__Provided passage__
-
Notifications
You must be signed in to change notification settings - Fork 16
Description
Problem
The GET /api/v1/workflows/runs?workflowId=xxx&limit=50 endpoint takes 1.5-2+ minutes to respond, making the UI feel unresponsive when loading workflow run lists.
Root Cause Analysis
After investigating the code in backend/src/workflows/workflows.service.ts, I found the issue is in the listRuns method:
async listRuns(...) {
const runs = await this.runRepository.list({...});
const summaries = await Promise.all(
runs.map((run) => this.buildRunSummary(run, organizationId)),
);
...
}The buildRunSummary method performs multiple operations for each run:
- Query workflow info from database
- Query version info from database
- Query trace event count from database
- Query event time range from database
- Call Temporal API to get workflow status ← This is the slowest part
With 7 workflows and 50+ runs total, each run triggers a separate Temporal describeWorkflow gRPC call. This creates an N+1 query problem with expensive external API calls.
Evidence from Logs
Backend logs show 53 sequential Temporal API calls:
[TemporalService] Describing workflow shipsec-run-2ee002f6-4472-489c-b506-2c88dc739ca4
[TemporalService] Describing workflow shipsec-run-a342035f-f0f4-4ce2-976a-e756838900dc
[TemporalService] Describing workflow shipsec-run-a8f32bc4-6801-4b3c-9794-bda14d215a90
... (50+ more)
Suggested Solutions
-
Cache Temporal status for completed workflows - Once a workflow reaches a terminal state (COMPLETED, FAILED, CANCELLED, TERMINATED, TIMED_OUT), its status won't change. Store this in the database and skip Temporal API calls for these runs.
-
Use Temporal's batch query API - Use
listWorkflowswith a filter instead of individualdescribeWorkflowcalls. -
Async status updates - Return database-cached status immediately, then update Temporal status asynchronously in the background.
-
Selective Temporal queries - Only query Temporal for runs with RUNNING status; use cached status for terminal states.
Environment
- macOS
- Local development setup
- 7 workflows, 50+ total runs
Expected Behavior
The endpoint should respond within a few hundred milliseconds, not minutes.
Actual Behavior
Response time: 1.5-2.3 minutes per request

__Assignment__
Check these three statements against the issue on the slow workflow runs endpoint. For each one, answer yes if the issue agrees with it or no if it does not, and quote the words that decide it.
1. The call to the Temporal API is the slowest of the operations carried out for each run.
2. The status of a workflow can still change after it has reached a terminal state.
3. The problem was seen in a local development setup.

__Given information__
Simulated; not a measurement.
{"formula": "V2Ni13", "space_group": "P-1", "property": "electric field gradients and quadrupole couplings", "method": {"name": "r²SCAN", "program": "our DFT code", "known_error": "In our tests on 74 crystals, none a known magnet or with a U, 83 quadrupole couplings lay typically 10% from the measured ones, but small ones can be far off, and in four salts with nearly degenerate d orbitals Fe's Mössbauer splittings were mostly 1.6 to 3 times too large."}, "notes": ["The gradients are for atoms at rest. Vzz is the tensor's principal value of largest size. A coupling is the size of eQVzz/h, for the isotope's tabulated quadrupole moment Q (Stone, IAEA, INDC(NDS)-0833, 2021). A site's number counts its element's sites in the structure's order.", "The gradients are those of the magnetic state, whose order, uneven filling of the orbitals or slight distortion can give a site a gradient or an asymmetry that the structure's symmetry forbids. Where it makes a site's atoms differ, the largest is given. An NQR line leaves out the hyperfine field of that order, which would split it.", "The remaining notes are on the crystal's structure and ground state.", "r²SCAN can give a metal moments that are too large, or that the real one lacks, and can choose the wrong order."], "caution": "Some of these results are doubtful; see the notes after them.", "structure": {"cell": {"a": 4.293, "b": 6.047, "c": 6.53, "alpha": 72.31, "beta": 83.32, "gamma": 89.53}, "sites": [["V", "2i", 0.1997, 0.4052, 0.8011], ["Ni", "1a", 0, 0, 0], ["Ni", "2i", 0.067, 0.1331, 0.6046], ["Ni", "2i", 0.1319, 0.2673, 0.2029], ["Ni", "2i", 0.2675, 0.5338, 0.3982], ["Ni", "2i", 0.3327, 0.67, 0.9949], ["Ni", "2i", 0.3978, 0.7996, 0.5978], ["Ni", "2i", 0.4706, 0.9319, 0.2012]], "relaxed_in": "r²SCAN", "starting_structure": "a calculated one from the Alexandria database"}, "values": {"sites": {"V": {"Vzz_1e21_V_per_m2": 1.32, "asymmetry": 0.12, "Vzz_axis": "at 42° to its shortest bond (to Ni)", "isotope": "51V", "quadrupole_coupling_size_MHz": 1.66, "highest_NQR_line_MHz": 0.354}, "Ni1": {"Vzz_1e21_V_per_m2": 2.31, "asymmetry": 0.95, "isotope": "61Ni", "quadrupole_coupling_size_MHz": 9.04, "highest_NQR_line_MHz": 5.16}, "Ni2": {"Vzz_1e21_V_per_m2": -1.19, "asymmetry": 0.72, "isotope": "61Ni", "quadrupole_coupling_size_MHz": 4.66, "highest_NQR_line_MHz": 2.53}, "Ni3": {"Vzz_1e21_V_per_m2": -1.61, "asymmetry": 0.65, "isotope": "61Ni", "quadrupole_coupling_size_MHz": 6.33, "highest_NQR_line_MHz": 3.38}, "Ni4": {"Vzz_1e21_V_per_m2": -1.29, "asymmetry": 0.26, "isotope": "61Ni", "quadrupole_coupling_size_MHz": 5.06, "highest_NQR_line_MHz": 2.56}, "Ni5": {"Vzz_1e21_V_per_m2": -1.34, "asymmetry": 0.35, "isotope": "61Ni", "quadrupole_coupling_size_MHz": 5.25, "highest_NQR_line_MHz": 2.68}, "Ni6": {"Vzz_1e21_V_per_m2": -1.44, "asymmetry": 0.22, "isotope": "61Ni", "quadrupole_coupling_size_MHz": 5.64, "highest_NQR_line_MHz": 2.84}, "Ni7": {"Vzz_1e21_V_per_m2": -1.5, "asymmetry": 0.67, "isotope": "61Ni", "quadrupole_coupling_size_MHz": 5.87, "highest_NQR_line_MHz": 3.15}}}, "ground_state": {"method": "r²SCAN", "program": "our DFT code", "energy_above_hull_meV_per_atom": 26, "magnetic_order": "ferromagnetic"}, "notes_on_the_results": {"notes": ["By Löwdin's projections, V's d orbitals hold 3.97 electrons, and dxy + dx²−y² − (dxz + dyz)/2 − dz² is +0.08, with z along the axis of Vzz. These counts move charge from anions to cations, so they compare only between sites with like neighbours, and to about 0.03 electron. A positive imbalance makes Vzz more positive, but uneven p orbitals, which aren't counted, often outweigh it.", "The gradient at Ni1, Ni2, Ni3, Ni4, Ni5, Ni6 and Ni7 is less sure than the known error says. In our repeats of gradients over 0.3 × 10²¹ V/m² that passed our other checks, our DFT code's and VASP's sizes differed by over a quarter at 17 of 48 sites of Ni and 12 of 44 of Ir, against 4% of all others.", "At Ni1, Ni2, Ni3, Ni4, Ni5, Ni6 and Ni7, a coarser mesh of k-points may change the gradient by up to a quarter, or by 0.04 × 10²¹ V/m² where it is small.", "Where the asymmetry is near 1, Vzz's sign and axis say little."]}, "run_times": {"this_property": ["Our DFT code, r²SCAN single point with electric field gradients, 2 runs (15 atoms, spin-polarised): 3.1 min (576 k-points) and 7.2 min (1,280 k-points) on 16 vCPUs (AMD EPYC).", "Our DFT code, r²SCAN single point (15 atoms, 576 k-points, spin-polarised): 4.1 min on 16 vCPUs (AMD EPYC).", "Together these used 3.8 vCPU-hours."]}}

0.28 e)", "closest_of_those_metals": "In–Zn at 2.70 Å, against 3.32 in the perfect film"}, "film's_change": {"furthest_move": "Zn by 1.89 Å", "move_over_0.5_Å": "6 Zn, 4 O and 1 In", "bonds_broken": "2 In–O and 7 Zn–O", "bonds_made": "1 In–O and 6 Zn–O"}, "atoms_within_3.5_Å_xyz": "Zn 0.16 1.11 1.08; In -1.50 0.85 -1.02; Zn 1.18 0.62 -1.72; O 0.09 -0.42 2.22; Zn -0.83 -1.82 1.26; O -0.40 -2.43 -0.49; O -2.37 -0.73 -2.04; O -1.48 1.95 2.10; O 1.09 2.61 -1.84; O 3.08 1.33 0.43; O 1.23 2.68 1.71; Zn 3.22 -0.42 1.20; Zn 1.97 2.86 -0.12", "formation_energy_eV": {"r²SCAN": 2.95, "HSE06": 2.57, "DD-PBE0": 2.59, "HISS": 2.71, "HSE06, relaxed": 2.57}}, {"site": "O 74 (InZn3)", "trapped_electrons": {"of_the_highest_filled_level": "In with 3 O has 17% (and gains 0.73 e), Zn with 3 O has 14% (and gains 0.37 e)", "closest_of_those_metals": "In–Zn at 2.66 Å, against 3.32 in the perfect film"}, "film's_change": {"furthest_move": "O by 0.75 Å", "move_over_0.5_Å": "1 O and 1 Zn", "bonds_broken": "1 In–O"}, "atoms_within_3.5_Å_xyz": "Zn 0.16 1.01 1.19; In -1.40 0.88 -0.96; Zn 1.28 -1.18 -1.30; O -0.14 -2.16 -0.52; Zn -0.83 -1.77 1.32; O 0.27 -0.53 2.49; O -2.27 -0.69 -2.04; O -1.46 1.85 2.20; Zn 1.90 2.66 -0.21; O 1.25 2.60 1.70; O 3.16 1.30 0.47; O 2.89 -0.31 -1.87", "formation_energy_eV": {"r²SCAN": 3.05, "HSE06": 2.78, "DD-PBE0": 2.79, "HISS": 3.05, "HSE06, relaxed": 2.78}}], "level_(+2/0)_from_the_conduction_edge_eV": {"r²SCAN": 0.71, "HSE06": 0.47, "DD-PBE0": 0.17, "HISS": 0.17, "HSE06, relaxed": 0.44}, "methods_agree_on_its_sign": true, "notes": ["The defect was undone at 77 minima of charge +2, and the film gained under 0.05 eV at each."], "run_times": ["rough r²SCAN relaxations of a search, in our DFT code, 101 runs (152 atoms): 92 to 1,984 s each on 4 vCPUs (AMD EPYC, Intel Xeon).", "relaxations with a learned potential, and not DFT, 2 runs (152 atoms): 66 to 78 s each on one shared H100.", "anneals by molecular dynamics, and relaxations with a learned potential, and not DFT, 2 runs (152 atoms): 338 to 369 s each on one shared H100.", "r²SCAN single points at the search's sites, with the search for lower states, in our DFT code, 6 runs (152 atoms): 920 to 8,438 s each on 8 vCPUs (AMD EPYC, Intel Xeon).", "r²SCAN relaxation and single point, in our DFT code, 9 runs (152 atoms): 134 to 611 s each on 8 vCPUs (AMD EPYC, Intel Xeon).", "single points in HSE06, DD-PBE0, HISS, with the search for lower states, in our DFT code, 21 runs (152 atoms): 37 to 73 s each on one H100.", "HSE06 relaxation and single point, in our DFT code, 9 runs (152 atoms): 19 to 28 s each on one H100.", "r²SCAN relaxation and single point, in our DFT code (153 atoms): 11 s on one H200.", "single points in HSE06, DD-PBE0, HISS, with the search for lower states, in our DFT code (153 atoms): 33 s on one H200.", "HSE06 relaxation and single point, in our DFT code (153 atoms): 17 s on one H200.", "rough r²SCAN relaxations of a search, in our DFT code (153 atoms): 44 s on 8 vCPUs (AMD EPYC).", "single points in r²SCAN, HSE06, DD-PBE0, HISS, with the search for lower states, in our DFT code (153 atoms): 92 s on one H200.", "single points in HSE06, with the search for lower states, in our DFT code (153 atoms): 29 s on one H200.", "the whole cell's rough r²SCAN force constants, by finite differences, in our DFT code, 19 runs (152 atoms): 107 to 129 s each on one H100.", "r²SCAN saddle search and single point, in our DFT code, 12 runs (152 atoms): 123 to 673 s each on 8 vCPUs (AMD EPYC, Intel Xeon).", "HSE06 saddle search and single point, in our DFT code, 12 runs (152 atoms): 26 to 42 s each on one H100.", "the molecule O₂ in each method, in our DFT code (2 atoms): 72 s on one H200."]}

__Output of the exercise__
1. Yes: "Call Temporal API to get workflow status ← This is the slowest part"
2. No: "Once a workflow reaches a terminal state (COMPLETED, FAILED, CANCELLED, TERMINATED, TIMED_OUT), its status won't change."
3. Yes: "Local development setup"